Yesterday we had two different accounts of BC’s economy – and of course they did not match up. From the BC NDP’s Finance Minister, Carole James, came these words:

Today’s update from S & P Global Ratings shows that our plan to invest in people while balancing the budget is not only possible, but also fundamental to building a strong and sustainable economy

 
BC Finance Minister Carole James
Image from Facebook
 

We have sustained responsible budget management and invested in our most valuable resource — the people who power our province”, she continued.

The governments media release, regarding S&P’s Global rating, went on to state that ... along with an expectation of operating surpluses, the government has an ambitious capital plan focused on investment in productive assets, such as transportation infrastructure, health facilities, and school replacement programs ...

Andrew Weaver’s BC Liberals however, were not so easily persuaded of good times ahead.  BC Liberal Finance Co-critics, Shirley Bond and Stephanie Cadieux, instead issued qualms ... after ratings agency Standard and Poor’s (S&P) threatened to downgrade BC’s AAA credit rating amid concerns about rising debt to revenue rates.

BC Liberals went on, stating that according to S&P ... British Columbia is not prepared to withstand any economic shocks or downturns should debt levels continue to rise.


Cadieux stated, “Unless John Horgan can come up with a plan to grow the economy and reduce debt then British Columbians better hold on to their wallets.”

So ... according to the BC NDP interpretation of the S & P Report ... “BC’s financial management practices remain very strong.” 

While the BC Liberals understanding is ... “if fiscal slippage or other policy decisions cause this ratio to rise notably above current expected levels, it could begin to erode BC's resiliency to the next economic downturn.”

I for one will tend to side with the BC Liberals on this one.  The governments fiscal house, is one all should be concerned with. Rising debt means that interest on that debt is rising as well.

The updated Fiscal and Debt Summary of the BC government (June 30th, 2019) states that total taxpayer supported provincial debt is $71.32 BILLION dollars.

So, how is this debt being paid for?  Looking at that same BC governments Fiscal and Debt Summary, it indicates that taxpayer supported interest is 3.2 cents for every dollar of government revenue.

WHAT A WASTE!!



Given what the BC government, and the BC Liberals, are stating ... it would appear that our fiscal house is on a knife edge, and a downturn could tip us into a nightmare of cuts to core government services. And according the BC government, in an April Report to investors that the government was looking to provide them with financing, there are indeed risks to our fiscal well-being.
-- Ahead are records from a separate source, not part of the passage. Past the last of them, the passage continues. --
N -1.251 -5.054 4.899
B -6.25 -3.611 4.893
B -3.749 -3.611 4.909
B -1.251 -3.61 4.897
N -5 -2.889 4.897
N -2.499 -2.888 4.91
B -4.994 -1.448 4.875
Zn -1.248 -13.729 7.036
N -2.659 -14.493 7.99
N -1.254 -12.076 8.056
B -3.811 -13.75 8.159
N -6.264 -12.278 8.202
N -3.779 -12.277 8.203
B -7.502 -11.555 8.2
B -5.017 -11.554 8.203
B -2.564 -11.52 8.21
N -9.97 -10.132 8.23
N -7.486 -10.116 8.207
N -5.006 -10.109 8.193
N -2.523 -10.086 8.216
B -8.729 -9.394 8.226
B -6.247 -9.386 8.196
B -3.77 -9.374 8.194
B -1.257 -9.382 8.228
N -6.23 -7.943 8.197
N -3.757 -7.938 8.185
N -1.268 -7.949 8.224
B -7.468 -7.219 8.221
B -4.997 -7.215 8.183
B -2.511 -7.223 8.202
B -0.018 -7.229 8.238
N -7.487 -5.772 8.2
N -5.006 -5.774 8.185
N -2.525 -5.783 8.206
N -0.063 -5.788 8.249
B -3.761 -5.057 8.186
B -1.283 -5.06 8.223
B -6.25 -5.042 8.186
N -6.247 -3.604 8.184
N -3.746 -3.621 8.204
B -4.99 -2.895 8.206
N -8.687 -7.951 8.252
B -7.476 -14.451 11.357
N -8.752 -13.714 11.439
N -6.247 -13.715 11.361
B -6.246 -12.27 11.376
B -8.753 -12.244 11.352
N -7.501 -11.547 11.372
N -5.001 -11.549 11.406
B -7.502 -10.099 11.396
B -5.001 -10.106 11.408
N -6.252 -9.383 11.408
N -3.751 -9.384 11.405
B -6.257 -7.942 11.396
B -3.75 -7.945 11.379
N -5.002 -7.22 11.362
N -2.498 -7.221 11.364
B -5.026 -5.788 11.356

A periodic cell (B47N48Zn, charge -1), relaxed in DD-RSH-CAM:
96
Lattice="3.7508 -6.4965 6.5286 -7.5016 0 6.5286 -5.001 -8.662 0" pbc="T T T"
N -3.559 -8.051 1.417
B -3.696 -9.415 1.58
B -2.445 -7.25 1.582
N -2.495 -5.774 1.594
B -3.759 -5.001 1.593
N 0.002 -1.449 1.588
B -1.299 -0.741 1.586
B -1.258 -5.057 1.66
N -1.247 -3.611 1.697
B 0 -2.878 1.657
N -3.745 -3.572 1.777
B -2.504 -2.886 1.763
N -2.53 -1.468 1.773
N -2.502 -11.548 4.836
N 1.248 -5.052 4.841
B -3.754 -12.269 4.853
N -5.001 -11.549 4.878
B -7.5 -10.106 4.899
B -5.001 -10.104 4.88
B -2.503 -10.103 4.865
N -8.751 -9.384 4.898
N -6.251 -9.384 4.896
N -3.75 -9.383 4.881
N -1.251 -9.384 4.884
B -8.747 -7.941 4.873
B -6.249 -7.94 4.882
B -3.753 -7.939 4.882
B -1.252 -7.94 4.89
N -7.5 -7.219 4.883
N -5.001 -7.218 4.897
N -2.5 -7.218 4.899
N 0 -7.218 4.89
B -7.499 -5.776 4.88
B -5.001 -5.777 4.89
B -2.502 -5.776 4.897
B -0.003 -5.775 4.877
N -6.251 -5.053 4.895
N -3.75 -5.053 4.909
N -1.251 -5.053 4.897
B -6.25 -3.611 4.893
B -3.75 -3.611 4.906
B -1.251 -3.61 4.894
N -5 -2.888 4.907
N -2.5 -2.888 4.914
B -4.998 -1.446 4.887
Zn -1.241 -13.72 7.129
N -2.693 -14.542 7.901
N -1.255 -12.055 7.911
B -3.802 -13.741 8.093
N -3.761 -12.266 8.096
B -2.503 -11.492 8.097
N -6.254 -12.274 8.198
B -7.491 -11.557 8.204
B -4.993 -11.554 8.17
N -9.959 -10.154 8.239
N -7.482 -10.117 8.21
N -5 -10.103 8.199
B -8.727 -9.398 8.229
B -6.239 -9.389 8.204
B -3.762 -9.36 8.233
N -8.688 -7.953 8.242
N -6.232 -7.943 8.208
N -3.76 -7.922 8.225
B -7.473 -7.221 8.218
B -5.001 -7.211 8.204
B -2.509 -7.214 8.24
N -7.495 -5.775 8.197
N -5.006 -5.772 8.199
N -2.522 -5.776 8.227
B -3.758 -5.058 8.202
B -1.276 -5.055 8.232
B -6.256 -5.05 8.195
N -6.247 -3.615 8.194
N -3.739 -3.625 8.209
B -4.985 -2.91 8.216
N -2.528 -10.055 8.263
B -1.258 -9.369 8.283
N -1.268 -7.931 8.277
B -0.017 -7.219 8.28
N -0.058 -5.777 8.26
B -7.485 -14.446 11.376
N -8.751 -13.715 11.418
N -6.249 -13.714 11.373
B -8.752 -12.253 11.371
B -6.248 -12.27 11.383
N -7.5 -11.547 11.367
N -5 -11.549 11.401
B -7.502 -10.103 11.399
B -5.001 -10.107 11.409
N -6.252 -9.383 11.409
N -3.751 -9.385 11.413
B -6.254 -7.941 11.404
B -3.751 -7.944 11.393
N -5.001 -7.221 11.374
N -2.499 -7.221 11.38
B -5.017 -5.784 11.375

Ru 0 7.825 8.138
Ru 2.711 7.825 8.138
Ru 5.421 7.825 8.138
Ru 8.132 7.825 8.138
Ru -4.066 10.172 8.138
Ru -1.355 10.172 8.138
Ru 1.355 10.172 8.138
Ru 4.066 10.172 8.138
Ru 6.777 10.172 8.138
Ru 5.416 10.955 10.25
Ru 0.017 1.56 10.278
Ru 2.706 1.563 10.275
Ru 5.423 1.569 10.273
Ru 8.134 1.57 10.28
Ru 10.832 1.568 10.279
Ru -1.355 3.91 10.26
Ru 1.353 3.916 10.26
Ru 4.067 3.915 10.276
Ru 6.782 3.919 10.26
Ru 9.496 3.92 10.263
Ru -2.709 6.253 10.285
Ru -0.008 6.261 10.283
Ru 2.709 6.259 10.278
Ru 5.414 6.261 10.276
Ru 8.134 6.264 10.281
Ru -4.072 8.618 10.275
Ru -1.348 8.608 10.278
Ru 1.349 8.605 10.28
Ru 4.065 8.613 10.267
Ru 6.773 8.618 10.287
Ru -5.419 10.947 10.262
Ru -2.71 10.959 10.271
Ru 0.001 10.957 10.274
Ru 2.71 10.957 10.278
Ru 4.122 0.815 12.322
Ru 6.786 0.784 12.34
Ru 9.463 0.792 12.334
Ru 12.172 0.79 12.325
Ru 0.048 3.133 12.313
Ru 5.431 3.136 12.336
Ru 8.114 3.119 12.326
Ru 10.849 3.123 12.345
Ru 2.729 3.155 12.331
Ru 1.379 5.476 12.335
Ru 4.064 5.478 12.345
Ru 6.738 5.475 12.33
Ru 0.029 7.846 12.34
Ru 2.71 7.823 12.337
Ru 5.405 7.798 12.331
Ru 8.089 7.805 12.317
Ru -2.693 7.864 12.336
Ru -4.021 10.193 12.348
Ru -1.335 10.199 12.332
Ru 1.356 10.176 12.342
Ru 4.039 10.158 12.325
Ru 1.404 0.8 12.44
Ru -1.324 5.462 12.429
Ru 9.459 5.537 12.465
Ru 6.739 10.15 12.46
H 11.911 0.924 14.205
H -2.7 8.158 14.217
C -2.439 4.495 14.372
C -5.036 11.222 14.351
H 11.288 3.404 14.515
C 9.747 4.957 14.539
C 7.465 10.218 14.51
H -3.989 10.878 14.507
C 1.452 0.875 14.614
C -1.331 5.392 14.604
C 9.484 6.363 14.567
C 6.097 10.629 14.569
H 2.307 1.493 14.91
H 8.99 4.236 14.861
H -0.391 4.912 14.901
H 8.482 6.65 14.903
H 7.752 9.225 14.868
H 5.383 9.877 14.918
C 12.538 0.319 14.957
C -2.957 7.319 14.963
H -0.063 2.233 15.342
H -0.823 7.358 15.347
C 0.186 1.16 15.393
C -1.658 6.64 15.397
H 11.784 0.287 15.766
H -3.333 7.968 15.777
H 0.391 0.941 16.462
H -1.761 6.341 16.461
O -1.184 3.695 17.973
C -1.277 3.769 19.123
H 9.329 3.699 20.026
H -3.255 6.024 20.187
Ru -1.502 3.859 21.03
C 9.822 3.984 20.96
C 10.39 5.304 21.002
C 0.344 4.293 21.345
C 12.123 1.986 21.424
O 1.448 4.544 21.572
O 12.105 0.867 21.703
H 9.076 2.31 22.081
C -2.346 5.568 22.133
C 9.218 3.392 22.219
H -1.783 6.498 22.222
H 8.209 3.817 22.367
C -2.215 4.471 23.054
C 10.107 3.674 23.445
H -1.464 4.588 23.84
H 10.42 2.734 23.924
H 9.543 4.236 24.211

A slab (C12H16Ru100), relaxed in rev-vdW-DF2 with the first 50 atoms held:
128
Lattice="13.5531 0 0 -6.7765 11.7373 0 0 0 25" pbc="T T F"
Ru 0 1.565 6
Ru 2.711 1.565 6
Ru 5.421 1.565 6
Ru 8.132 1.565 6
Ru 10.842 1.565 6
Ru -1.355 3.912 6
Ru 1.355 3.912 6
Ru 4.066 3.912 6
Ru 6.777 3.912 6
Ru 9.487 3.912 6
Ru -2.711 6.26 6
Ru 0 6.26 6
Ru 2.711 6.26 6
Ru 5.421 6.26 6
Ru 8.132 6.26 6
Ru -4.066 8.607 6
Ru -1.355 8.607 6
Ru 1.355 8.607 6
Ru 4.066 8.607 6
Ru 6.776 8.607 6
Ru -5.421 10.955 6
Ru -2.711 10.955 6
Ru 0 10.955 6
Ru 2.711 10.955 6
Ru 5.421 10.955 6
Ru 1.355 0.782 8.138
Ru 4.066 0.782 8.138
Ru 6.777 0.782 8.138
Ru 9.487 0.782 8.138
Ru 12.198 0.782 8.138
Ru 0 3.13 8.138
Ru 2.711 3.13 8.138
Ru 5.421 3.13 8.138
Ru 8.132 3.13 8.138
Ru 10.843 3.13 8.138
Ru -1.355 5.477 8.138
Ru 1.355 5.477 8.138
Ru 4.066 5.477 8.138
Ru 6.777 5.477 8.138
Ru 9.487 5.477 8.138
Ru -2.711 7.825 8.138
Ru 0 7.825 8.138
Ru 2.711 7.825 8.138
Ru 5.421 7.825 8.138
Ru 8.132 7.825 8.138
Ru -4.066 10.172 8.138
Ru -1.355 10.172 8.138
Ru 1.355 10.172 8.138
Ru 4.066 10.172 8.138
Ru 6.777 10.172 8.138
Ru -2.705 10.958 10.248
Ru 0.007 1.564 10.278
Ru 2.698 1.556 10.281
Ru 5.425 1.572 10.276
Ru 8.127 1.57 10.28
Ru 10.834 1.559 10.275
Ru -1.352 3.914 10.252
Ru 1.354 3.914 10.262
Ru 4.061 3.909 10.276
Ru 6.774 3.914 10.271
Ru 9.48 3.93 10.278
Ru -2.7 6.264 10.262
Ru -0.006 6.254 10.274
Ru 2.711 6.263 10.277
Ru 5.413 6.262 10.28
Ru 8.138 6.258 10.284
Ru -4.065 8.618 10.276
Ru -1.36 8.61 10.273
Ru 1.356 8.604 10.281
Ru 4.058 8.606 10.265
Ru 6.766 8.612 10.281
Ru -5.422 10.948 10.258
Ru -0.005 10.954 10.277
Ru 2.703 10.955 10.275
Ru 5.417 10.959 10.278
Ru 4.094 0.794 12.34
Ru 6.802 0.789 12.338
Ru 9.473 0.76 12.336
Ru 12.147 0.792 12.313
Ru 0.013 3.141 12.317
Ru 8.102 3.119 12.33
Ru 10.843 3.105 12.328
Ru 2.706 3.159 12.327
Ru 5.43 3.152 12.336
Ru 1.387 5.478 12.332
Ru 4.063 5.466 12.345
Ru 6.743 5.487 12.336
Ru -2.716 7.836 12.339
Ru 0.035 7.837 12.328
Ru 2.707 7.825 12.342
Ru 5.415 7.826 12.337
Ru 8.077 7.824 12.307
Ru -1.332 10.149 12.326
Ru 1.342 10.18 12.34
Ru 4.054 10.176 12.334
Ru 1.3 0.797 12.437
Ru 9.451 5.511 12.44
Ru 6.726 10.174 12.356
Ru -1.311 5.459 12.467
Ru -4.042 10.153 12.453
H 4.354 1.054 14.178
H 10.819 2.81 14.204
C -3.116 6.46 14.346
C -5.773 11.23 14.35
C -1.725 6.04 14.519
H -3.325 7.541 14.497
C -4.696 10.255 14.517
C -3.34 10.706 14.542
H 6.745 10.853 14.509
C 1.256 0.892 14.606
C -1.413 4.646 14.57
C 9.364 5.527 14.611
C 3.74 0.407 14.916
H 0.386 1.485 14.912
H -0.41 4.396 14.928
H 8.406 5.969 14.908
H -1.005 6.78 14.88
H -4.964 9.269 14.907
H -2.594 9.983 14.89
C 11.056 3.653 14.952
H 2.747 2.297 15.293
H 8.927 3.542 15.34
C 2.523 1.219 15.365
C 9.737 4.288 15.394
H 4.503 0.393 15.716
H 11.452 3.007 15.758
H 2.342 1.003 16.438
H 9.833 4.578 16.46

A (10-1) slab (6 Fe, 42 O, 12 P and 3 Sr atoms), relaxed in r2SCAN+U with the first 24 atoms held:
63
Lattice="7.1465 0 0 1.4305 9.2668 0 0 0 27.8901" pbc="T T F"
O 7.829 6.356 11.79
Sr 1.418 2.452 11.998
O 3.585 7.815 12.207
O 4.963 4.638 12.404
O 6.203 2.18 12.747
P 5.798 0.695 12.811
O 8.481 9.149 12.992
P 7.798 6.004 13.244
O 7.572 4.501 13.521
O 2.387 0.9 13.834
O 6.523 6.818 13.793
Fe 5.701 3.678 13.945
Fe 2.843 8.311 13.945
O 4.878 0.538 14.097
O 1.867 6.455 14.056
O 3.83 2.854 14.369
P 3.603 1.352 14.646
O 4.351 7.474 14.898
O 5.198 5.176 15.143
P 5.604 6.66 15.079
O 6.438 2.717 15.487
O 2.1 8.808 15.683
Sr 2.836 4.904 15.892
O 3.573 1 16.1
O 5.042 7.307 7.694
O 6.674 3.172 7.932
Sr 0.164 0.31 8.617
P 5.896 7.695 8.818
O 6.324 9.215 8.781
O 7.227 6.935 9.038
P 6.666 3.423 9.391
O 5.399 4.322 9.878
O 2.536 7.67 9.883
O 0.758 4.159 9.971
O 6.571 2.068 10.141
Fe 1.443 6.011 10.123
Fe 4.351 1.241 10.15
O 5.073 7.538 10.229
O 2.321 0.435 10.418
O 3.207 5.245 10.676
P 3.719 8.181 10.754
O 3.728 2.865 11.051
P 4.316 4.294 11.067
O 4.991 0.205 11.653
O 6.393 7.134 16.262
P 7.154 3.068 16.793
O 7.635 4.549 16.828
O 1.244 2.228 17.008
P 2 8.437 17.153
O 1.757 6.927 17.372
O 7.833 9.204 17.668
Fe 2.819 1.338 17.778
O 3.679 3.256 17.767
Fe 6.94 6.151 17.782
O 6.179 2.838 17.998
O 3.183 8.966 17.958
O 5.283 5.163 18.09
P 4.918 3.736 18.583
O 4.269 0.59 18.799
P 6.944 9.013 19.001
O 6.685 7.509 19.094
O 4.835 3.527 20.029
O 6.261 0.255 20.214

A (1-10) slab (8 Fe, 56 O, 16 P and 4 Sr atoms), relaxed in r2SCAN+U:
84
Lattice="7.8487 0 0 -0.2112 9.72 0 0 0 28.6794" pbc="T T F"
O 3.018 9.269 7.504
O 0.574 4.692 7.596
O 1.419 2.343 8.316
P 1.547 3.818 8.268
O 0.635 9.187 8.539
P 2.162 8.854 8.606
O 6.521 2.649 8.792
O 2.696 4.466 8.962
O 2.263 7.32 8.98
Fe 7.721 1.131 9.072
O 5.428 4.966 9.081
Fe 3.846 6.143 9.434
Sr 7.708 6.347 9.385
O 6.143 0.239 9.694
O 5.071 7.636 9.675
P 5.976 3.678 9.81
O 2.639 9.636 9.986
P 5.771 8.7 10.506
O 7.212 4.148 10.617
O 4.863 3.09 10.672
O 0.768 1.131 10.804
O 7.13 8.133 10.925
P 2.077 0.41 11.263
O 3.551 6.033 11.253
O 1.084 6.188 11.832
O 4.998 9.026 11.852
O 2.89 1.452 11.992
P 2.451 5.626 12.212
O 1.572 8.96 12.174
O 2.413 4.116 12.384
Fe 4.169 2.855 12.485
Sr 0.219 2.848 12.602
Fe 0.092 7.787 12.69
O 5.759 1.582 12.83
O 5.224 4.414 13.002
O 6.372 6.645 13.047
P 5.707 0.096 13.194
O 6.944 9.383 13.509
O 2.914 6.324 13.562
P 6.085 5.36 13.774
O 7.378 4.639 14.202
O 4.508 9.436 14.242
O 3.707 2.608 14.437
O 0.837 7.405 14.478
P 2.129 6.684 14.906
O 5.301 5.72 15.117
O 1.271 2.661 15.17
P 2.719 2.228 15.486
O 1.843 5.399 15.632
O 2.991 7.63 15.677
O 2.667 0.742 15.85
Fe 0.274 4.258 15.99
Sr 0.147 9.196 16.077
Fe 4.046 9.189 16.195
O 5.802 7.928 16.295
O 6.643 3.084 16.506
P 5.764 6.418 16.468
O 5.536 0.872 16.687
O 3.217 3.018 16.827
O 7.131 5.856 16.848
P 6.349 1.914 17.416
O 4.664 6.011 17.426
O 1.085 3.911 17.755
O 7.658 1.193 17.875
O 3.352 8.955 18.008
O 1.003 7.896 18.063
P 2.444 3.344 18.174
O 5.576 2.409 18.693
P 2.238 8.367 18.87
O 2.283 2.085 18.986
O 3.143 4.408 19.005
Fe 4.369 5.901 19.246
Sr 0.507 5.698 19.294
Fe 0.705 1.193 19.608
O 2.786 7.078 19.598
O 5.952 4.725 19.7
O 5.519 7.578 19.718
O 1.693 9.396 19.888
O 7.58 2.857 20.141
P 6.053 3.19 20.073
P 6.667 8.226 20.411
O 6.795 9.701 20.364
O 7.641 7.352 21.084
O 5.197 2.775 21.175
Relaxed structures from a DFT study of the fcc Ir(111) / 12.1 F atoms per nm² / fcc Ir(111) junction

They can include metastable forms and reference structures, such as a clean host or a free molecule. Learned potentials proposed many of the starting structures, and made any amorphous part.

The stack (F7Ir90), relaxed in r2SCAN under constraints:
97
Lattice="8.1564 0 0 -4.0782 7.0637 0 0 0 36" pbc="T T F"
Ir 0 1.57 6.5
Ir 2.719 1.57 6.5
Ir 5.438 1.57 6.5
Ir -1.359 3.924 6.5
Ir 1.359 3.924 6.5
Ir 4.078 3.924 6.5
Ir -2.719 6.279 6.5
Ir 0 6.279 6.5
Ir 2.719 6.279 6.5
Ir 1.359 0.785 8.72
Ir 4.078 0.785 8.72
Ir 6.797 0.785 8.72
Ir 0 3.139 8.72
Ir 2.719 3.139 8.72
Ir 5.438 3.139 8.72
Ir -1.359 5.494 8.72
Ir 1.359 5.494 8.72
Ir 4.078 5.494 8.72
Ir 5.439 0.002 10.913
Ir 8.154 0.002 10.912
Ir 1.359 2.347 10.927
Ir 4.076 2.346 10.927
Ir -1.36 2.355 10.909
Ir -2.717 4.706 10.935
Ir -0.005 4.707 10.936
Ir 2.719 4.714 10.913
Ir -1.361 7.059 10.931
Ir -0.008 1.57 13.141
Ir 5.439 1.569 13.141
Ir 1.349 3.931 13.146
Ir 4.084 3.931 13.145
Ir -1.362 3.953 13.14
Ir 2.716 1.546 13.155
Ir -2.703 6.262 13.164
Ir -0.021 6.262 13.164
Ir 2.715 6.284 13.16
Ir 1.258 0.809 15.32
Ir 4.174 0.813 15.322
Ir 6.795 0.809 15.288
Ir 2.716 3.147 15.291
Ir 0 3.152 15.332
Ir 5.436 3.153 15.332
Ir 1.361 5.458 15.271
Ir 4.072 5.458 15.271
F -1.359 6.51 15.996
Ir -1.367 3.927 17.323
F 1.313 5.533 17.33
F 4.11 5.529 17.331
F 6.792 0.696 17.362
F 1.24 0.964 17.376
F 4.188 0.971 17.377
F 2.711 3.183 17.354
Ir -1.363 5.474 19.332
Ir 1.354 0.761 19.421
Ir 4.075 0.761 19.421
Ir 6.793 0.77 19.418
Ir -0.014 3.118 19.375
Ir 2.715 3.123 19.417
Ir 5.446 3.119 19.378
Ir 1.34 5.462 19.406
Ir 4.091 5.461 19.407
Ir 2.714 6.247 21.547
Ir -0.009 1.538 21.572
Ir 2.714 1.542 21.561
Ir 5.439 1.538 21.574
Ir -1.363 3.903 21.62
Ir 1.347 3.897 21.552
Ir 4.083 3.896 21.553
Ir -2.723 6.253 21.563
Ir -0.003 6.253 21.563

Relaxed structures: BaYMn4P4

In BaYMn4P4 at 3 GPa, every Mn atom was replaced by Fe, Co or Re. Each began in the structure of BaYMn4P4, and the atoms and the lattice relaxed at 3 GPa within its symmetry.

BaYMn4P4 (P4/mmm), at 3 GPa, spin-polarized, relaxed in r2SCAN:
{"group": "P4/mmm", "cell": {"a": 3.738, "c": 11.582}, "sites": [["Ba", "1a", 0, 0, 0], ["Mn", "4i", 0, 0.5, 0.2815], ["P", "2g", 0, 0, 0.3953], ["P", "2h", 0.5, 0.5, 0.1664], ["Y", "1d", 0.5, 0.5, 0.5]]}

BaYMn4P4 (P4/mmm), at 3 GPa, spin-polarized, relaxed in HSE12s (doubtful):
{"group": "P4/mmm", "cell": {"a": 3.996, "c": 12.296}, "sites": [["Ba", "1a", 0, 0, 0], ["Mn", "4i", 0, 0.5, 0.2685], ["P", "2g", 0, 0, 0.397], ["P", "2h", 0.5, 0.5, 0.1457], ["Y", "1d", 0.5, 0.5, 0.5]]}

BaYFe4P4 (P4/mmm), at 3 GPa, relaxed in r2SCAN:
{"group": "P4/mmm", "cell": {"a": 3.783, "c": 10.777}, "sites": [["Ba", "1a", 0, 0, 0], ["Fe", "4i", 0, 0.5, 0.2825], ["P", "2g", 0, 0, 0.3793], ["P", "2h", 0.5, 0.5, 0.1801], ["Y", "1d", 0.5, 0.5, 0.5]]}

BaYFe4P4 (P4/mmm), at 3 GPa, relaxed in PBEsol:
{"group": "P4/mmm", "cell": {"a": 3.763, "c": 10.577}, "sites": [["Ba", "1a", 0, 0, 0], ["Fe", "4i", 0, 0.5, 0.2812], ["P", "2g", 0, 0, 0.3814], ["P", "2h", 0.5, 0.5, 0.1762], ["Y", "1d", 0.5, 0.5, 0.5]]}

BaYFe4P4 (P4/mmm), at 3 GPa, relaxed in HSE06:
{"group": "P4/mmm", "cell": {"a": 3.78, "c": 10.567}, "sites": [["Ba", "1a", 0, 0, 0], ["Fe", "4i", 0, 0.5, 0.2829], ["P", "2g", 0, 0, 0.3787], ["P", "2h", 0.5, 0.5, 0.1828], ["Y", "1d", 0.5, 0.5, 0.5]]}

BaYCo4P4 (P4/mmm), at 3 GPa, relaxed in r2SCAN:
{"group": "P4/mmm", "cell": {"a": 3.711, "c": 11.015}, "sites": [["Ba", "1a", 0, 0, 0], ["Co", "4i", 0, 0.5, 0.2827], ["P", "2g", 0, 0, 0.3904], ["P", "2h", 0.5, 0.5, 0.1757], ["Y", "1d", 0.5, 0.5, 0.5]]}

BaYCo4P4 (P4/mmm), at 3 GPa, relaxed in PBEsol:
{"group": "P4/mmm", "cell": {"a": 3.692, "c": 10.838}, "sites": [["Ba", "1a", 0, 0, 0], ["Co", "4i", 0, 0.5, 0.2811], ["P", "2g", 0, 0, 0.3907], ["P", "2h", 0.5, 0.5, 0.1725], ["Y", "1d", 0.5, 0.5, 0.5]]}

BaYCo4P4 (P4/mmm), at 3 GPa, relaxed in HSE06:
{"group": "P4/mmm", "cell": {"a": 3.674, "c": 11.001}, "sites": [["Ba", "1a", 0, 0, 0], ["Co", "4i", 0, 0.5, 0.2836], ["P", "2g", 0, 0, 0.3934], ["P", "2h", 0.5, 0.5, 0.175], ["Y", "1d", 0.5, 0.5, 0.5]]}

BaYRe4P4 (P4/mmm), at 3 GPa, relaxed in r2SCAN:
{"group": "P4/mmm", "cell": {"a": 4.1, "c": 10.78}, "sites": [["Ba", "1a", 0, 0, 0], ["P", "2g", 0, 0, 0.3885], ["P", "2h", 0.5, 0.5, 0.1747], ["Re", "4i", 0, 0.5, 0.2829], ["Y", "1d", 0.5, 0.5, 0.5]]}

BaYRe4P4 (P4/mmm), at 3 GPa, relaxed in PBEsol:
{"group": "P4/mmm", "cell": {"a": 4.082, "c": 10.571}, "sites": [["Ba", "1a", 0, 0, 0], ["P", "2g", 0, 0, 0.388], ["P", "2h", 0.5, 0.5, 0.1688], ["Re", "4i", 0, 0.5, 0.2798], ["Y", "1d", 0.5, 0.5, 0.5]]}

BaYRe4P4 (P4/mmm), at 3 GPa, relaxed in HSE12s:
{"group": "P4/mmm", "cell": {"a": 4.08, "c": 10.727}, "sites": [["Ba", "1a", 0, 0, 0], ["P", "2g", 0, 0, 0.3901], ["P", "2h", 0.5, 0.5, 0.1767], ["Re", "4i", 0, 0.5, 0.2835], ["Y", "1d", 0.5, 0.5, 0.5]]}

BaYRe4P4 (P4/mmm), at 3 GPa, relaxed in HSE06:
{"group": "P4/mmm", "cell": {"a": 4.088, "c": 10.725}, "sites": [["Ba", "1a", 0, 0, 0], ["P", "2g", 0, 0, 0.3897], ["P", "2h", 0.5, 0.5, 0.1755], ["Re", "4i", 0, 0.5, 0.283], ["Y", "1d", 0.5, 0.5, 0.5]]}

These risks, as outlined by the government, include:
... uncertainty regarding global trade policy

... slower than expected global economic activity, particularly in Asia and other regions

... disruption to economic growth in Europe

...timing of investment and hiring related to the LNG Canada project

... stronger than expected impacts of past and future monetary policy tightening on interest rate sensitive sectors

... exchange rate and commodity price volatility 

These are serious concerns, not to be taken lightly – especially given repeated warnings of a possible upcoming recession.

Government spending has a direct cost to the people of BC, and the business community, therefore the government must be prudent with the financial resources we provide.

And those who continue to cry out for more and more government spending need to realize the approaching consequences if it does not end. 

FOOTNOTE ... all political parties, in the current federal election, also seem hell-bent on what they are willing to offer to Canadians. And far too many are failing to realize the cost of these goodies will be borne by you and I. With ten days remaining until we vote, I can only cringe thinking of what still remains when it comes to upcoming announcements in what has become a spending frenzy.